As for the Marquette Backcountry ski, the rep told me that the product had officially been discontinued in 2021 or 2022 after unimpressive sales. “The skis appealed to a very niche market and languished on the website for 2.5 seasons with deep discounting,” the rep said.

After selling the skis to Backcountry, Ollila effectively walked away from the product, and he declined to answer questions about the online retailer’s distribution of his invention. But he was heartened to see Kaufman become an evangelist for it.

“I think he’s one of the smartest and most wily and persistent characters out there,” Ollila said. “He’s the cult skiing hero you didn’t know you needed.”

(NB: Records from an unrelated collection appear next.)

Compound; Method; Work of adhesion W_adh for rigid separation [J/m2]
1L WSi2N4/ZrN (100) interface; ML-r2SCAN+rVV10; 0.61
monolayer PtSe2 on Sn(100); ML-r2SCAN+rVV10; 0.49
1L WSe2/Cu (111) interface; ML-r2SCAN+rVV10; 0.78
1L InSe/Hf (0001) interface; ML-r2SCAN+rVV10; 4.65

# Values estimated by a neural network for real and hypothetical materials (not calculations)

We ran ML-r2SCAN with HSE06 band edges on a Co2Si contact on Si(111), with La segregation (remark: this method failed a lab check) and found that its n-type SBH is 0.31 eV.

When a H_i center in Ag3NbS4 (P-43m, #215) is calculated with ML-r2SCAN+rVV10 with HSE06 band edges (remark: further charges may be stable), the (0/−1) thermodynamic transition level above the valence band edge is 1.76 eV.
| formula | space group | theory | E_coh with spin-orbit coupling [eV/atom] |
|---|---|---|---|
| tetragonal Ir4RuY2Ge3 | P-4m2, #115 | ML-r2SCAN meta-GGA | 5.85 |
| cubic Au4GeBi | F-43m, #216 | ML-r2SCAN meta-GGA | 3.12 |
| TiMnIr6 | P-6m2 | ML-r2SCAN meta-GGA | 6.27 |
| trigonal Mn4TaTi | P-3m1, #164 | ML-r2SCAN meta-GGA | 4.32 |
| monoclinic Be2FeNi6 | C2/m, #12 | ML-r2SCAN meta-GGA | 4.59 |
| orthorhombic Mg3ZnGe2S8 | Imm2, #44 | ML-r2SCAN meta-GGA | 3.65 |
| tetragonal Au4Ti3 | I4/mmm, #139 | ML-r2SCAN meta-GGA | 4.53 |
| orthorhombic Sn6AgCa15SbAs | Amm2, #38 | ML-r2SCAN meta-GGA | 3.19 |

After an hour of flailing, I finally get the hang of the big dumb skis. You really do have to keep your weight slightly back, but not too far back. When you run over a bush or a stump or a rock, you must fight the urge to tense up and instead relax and let the pontoons float over the obstacle. Turning the skis requires incredible leg strength, and sometimes it’s best to just point them and go.

I also begin to wrap my head around the connection between Alex Kaufman and his style of recreation. He repeatedly asserts that his pursuits are eminently practical, a solution to his desire to fit skiing into his overpacked schedule.

But evangelism is rarely rational. Kaufman tells me that he’s been a dedicated skier since he was a kid. He was a competitive mogul athlete and ski bum in his teens before entering the industry in his early twenties. That’s thousands of ski days, hundreds of pairs of skis, countless hours spent at resorts. For a sizable portion of the skiing population, the constant repetition of lift lines, powder chases, and traffic jams might grow old. A much smaller percentage, however, would actually try to do something about it. A minute number would find a real solution. And only a few would want to share it with the world.

After our final run, I look at the hillside and see our ski lines—perfect S’s carved into powder. According to my Strava, we’ve climbed and descended 1,500 feet in 90 minutes. We high-five, hug, and replay the session—typical post-ski-day stuff. Only our ski day lasted an hour and a half, and we’ll be home in about 15 minutes.

Kaufman quickly loads the gear into his minivan, and we drive onto Interstate 70 back toward Denver, speeding past ski traffic heading the other direction as we descend to town.